The Chinese government’s crackdown on lenders in tandem with its ongoing deleveraging campaign have led to a sharp decline in interbank assets within the Beijing banking sector.
According to the Beijing branch of the China Banking Regulatory Commission the Beijing banking sector’s total assets at the end of June were 21.2 trillion yuan, for decline of 1.8% compared to the start of the year, while total liabilities were 20.1 trillion yuan, for a decline of 1.9%.
Branch head Jiang Ping said that contraction in Beijing bank balance sheets was primarily the result of sharp drops in both interbank assets and debt, which posted drops of 29.6% and 13.5% respectively compared to the start of the year, following efforts by regulators to stymie the “empty circulation” of funds within the financial system.
These declines served to offset a rise in the loan balance of Beijing banks, which has increased 7.5% since the start of the year to reach 8.29 trillion yuan, as off-balance sheet business has made its way back onto balance sheet at the prompting of regulators.
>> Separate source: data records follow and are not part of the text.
| Crystal | Symmetry | Theory | Result | lab value |
|---|---|---|---|---|
| Sc₄Sn₃ | I4̄3d | DFT (r2SCAN) | average Sc Bader charge 1.45 e; average Sn Bader charge -1.94 e | - |
| Bi₃In₄Mg | P1̄ | r2SCAN+rVV10 | ΔE_f -0.02 eV atom⁻¹ | - |
| Mg₂Pt₂RhSc₅ | P4/mbm | DFT (r2SCAN) | DOS at E_F with SOC 0.70 per eV per atom; atomisation energy per atom including spin-orbit effects 4.67 eV atom⁻¹ | - |
| Ac₃O₆Pt | P2/m | DFT (r2SCAN) | magnetic moment per atom 0.00 Bohr magnetons per atom | - |
| Br₆Cs₂Po | Fm3̄m | r2SCAN+rVV10 | DOS effective mass m_d* of the conduction band 1.1 m_0; effective density of states for electrons at T = 300 K 3e+19 per cm³; E_CB2 − E_CB1 1.01 eV; m_h 2.1 m_0; valence band DOS mass 7.4 m_0; 300 K effective density of valence-band states N_V 5.1e+20 per cm³ | - |
| Bi₂La₂Y | P4/mbm | r2SCAN+rVV10 | principal EFG component V_zz at the La site 4.39 ×10²¹ V/m²; η of the EFG at La 0.43; size of the La NMR quadrupolar coupling C_Q 21.9 MHz; highest nuclear quadrupole resonance frequency of lanthanum 4.60 MHz; principal EFG component V_zz at the Y site -0.84 ×10²¹ V/m²; η of the EFG at Y 0.17 | - |
| BaLiO₃Pu | P2₁/m | DFT (r2SCAN) | hole eff. mass (b direction) 4.5 m_0 | - |
| Mg5Au4Zn2 | C2/m | DFT (r2SCAN) | reflectivity (450 nm) 73 %; reflectivity (550 nm) 71 %; reflectivity (633 nm) 70 %; reflectivity (650 nm) 70 % | - |
| MgO₅Te₂ | Pbcn | DFT (r2SCAN) | ratio of bulk modulus to shear modulus 1.64; longitudinal wave velocity 4.81 km s⁻¹; sound velocity v_T (shear mode) 2.79 km s⁻¹; average sound velocity 3.10 km s⁻¹; T_Debye 377 K; glass limit of κ_lat 0.97 W/m-K | - |
| As₄Ba₈F₂O | I4/mmm | r2SCAN+rVV10 | average electron effective mass 0.59 m_0 | - |
| As₂Ba₄Bi | I4̄2d | r2SCAN+rVV10 | G 13.3 GPa; tensile modulus 35.0 GPa; Poisson's ratio σ 0.31; mass per unit volume 5.78 g/cm^3; hydrostatic bulk modulus 31.3 GPa; universal anisotropy index (5G_V/G_R + K_V/K_R − 6) 1.3 | - |
| C₈H₂₄Cl₂N₂O | C2/c | r2SCAN+rVV10 | average electron effective mass 1.30 m_0 | - |
| Br₈CsPuZn₂ | R3̄ | r2SCAN+U | theoretical VBM–CBM gap 1.94 eV | - |
| rhombohedral CrCl3 | R-3 | hybrid DFT (HSE06) | largest absolute integrated magnetization in any Cr atomic sphere 2.77 μ_B | ordered moment = 2.86 μB (for Cr, at 5.5 K, by neutron diffraction, on a single crystal) |
| Ac₂CoO₆Sc | C2/m | r2SCAN+U | E_hull 0.0 meV per atom; mass per unit volume 8.67 g/cm^3; E_form (SOC) -3.236 eV atom⁻¹ | - |
| AuF | Pnma | r2SCAN+rVV10 | ratio of bulk modulus to shear modulus 2.41; longitudinal wave velocity 2.50 km s⁻¹; sound velocity v_T (shear mode) 1.29 km s⁻¹; average sound velocity 1.45 km s⁻¹; T_Debye 176 K; glass limit of κ_lat 0.47 W/m-K | - |
| In₂LaPd₉ | P4/mmm | DFT (r2SCAN) | density of states at the Fermi level 0.54 per eV per atom | - |
| B2O3 | P212121 | hybrid DFT (HSE06) | theoretical direct band gap 10.17 eV; theoretical E_gap with SO coupling 10.10 eV | B2O3 (amorphous): optical gap = 7.2 eV |
| Ag₁₄Sn₂Te₉ | P1̄ | r2SCAN+rVV10 | mean Ag Bader volume 21.0 Å3; mean Sn Bader volume 25.6 Å3; mean Te Bader volume 33.2 Å3 | - |
| TlSrMnCl5 | C2/c | r2SCAN+U+rVV10 | average electron effective mass 1.70 m_0 | - |
| HfRh₂Zr | Cmcm | DFT (r2SCAN) | reflectivity (450 nm) 41 %; reflectivity (550 nm) 48 %; reflectivity (633 nm) 53 %; reflectivity (650 nm) 54 % | - |
| Ta4WC5 | R-3m | DFT (r2SCAN) | reflectivity (450 nm) 38 %; reflectivity (550 nm) 63 %; reflectivity (633 nm) 71 %; reflectivity (650 nm) 73 % | - |
| CNbPTi | P6̄m2 | DFT (r2SCAN) | Ti 3d electron count per atom (filled states) 2.8; titanium 3d band centre (filled states only, Fermi level at zero) -2.94 eV; Nb 4d electron count per atom (filled states) 4.1; C 2p electron count per atom (filled states) 3.3; carbon 2p band centre (filled states only, Fermi level at zero) -3.92 eV; P 3p electron count per atom (filled states) 3.7 | - |
| AgBa₆In₂N | P2₁/c | DFT (r2SCAN) | 5d-projected local density of states at the Fermi level per eV per barium atom 0.34; 4d-projected local density of states at the Fermi level per eV per silver atom 0.011; 5s-projected local density of states at the Fermi level per eV per indium atom 0.014; 5p-projected local density of states at the Fermi level per eV per indium atom 0.85; 2p-projected local density of states at the Fermi level per eV per nitrogen atom 0.055 | - |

The Beijing banking sector is considered to be key bellwether of the Chinese banking in general, with the capital city accounting for 9% of the country’s total banking sector balance sheet of more than 200 trillion yuan.
Figures provided by Caixin indicate that funds raised by Beijing banks via wealth management service in the first half saw a near 400 billion yuan decline compared to the same period last year.
Funds raised using wealth management products during the period – a key staple of China’s shadow banking sector, dropped 66.58 billion yuan compared to the same period last year, for a 33.8% decline.
Sources close to regulators say that a key reason for the sharp drop in wealth management funds has been a continuous rise in the cost of WMP issuance, prompting some financial institutions to slash operations.
Heightened scrutiny of WMP’s has also been a major factor, with banks now required off-balance sheet business in their macro-prudential assessments.
A third factor has been tighter liquidity resulting from the central government’s deleveraging campaign, which served to restrain investors.
The drop in interbank assets and modest contraction in balance sheets has done nothing to dent the profitability of Beijing lenders, however, with Jiang Ping pointing out that first half profits increased nearly 14%year-on-year to hit 130 billion yuan, for an acceleration in growth of 0.9 percentage points.
According to CBRC’s data Beijing banks have also seen a modest contraction in their non-performing loan levels to 30 billion yuan, for a year-on-year decline of 0.22%, and an NPL ratio of 0.37%.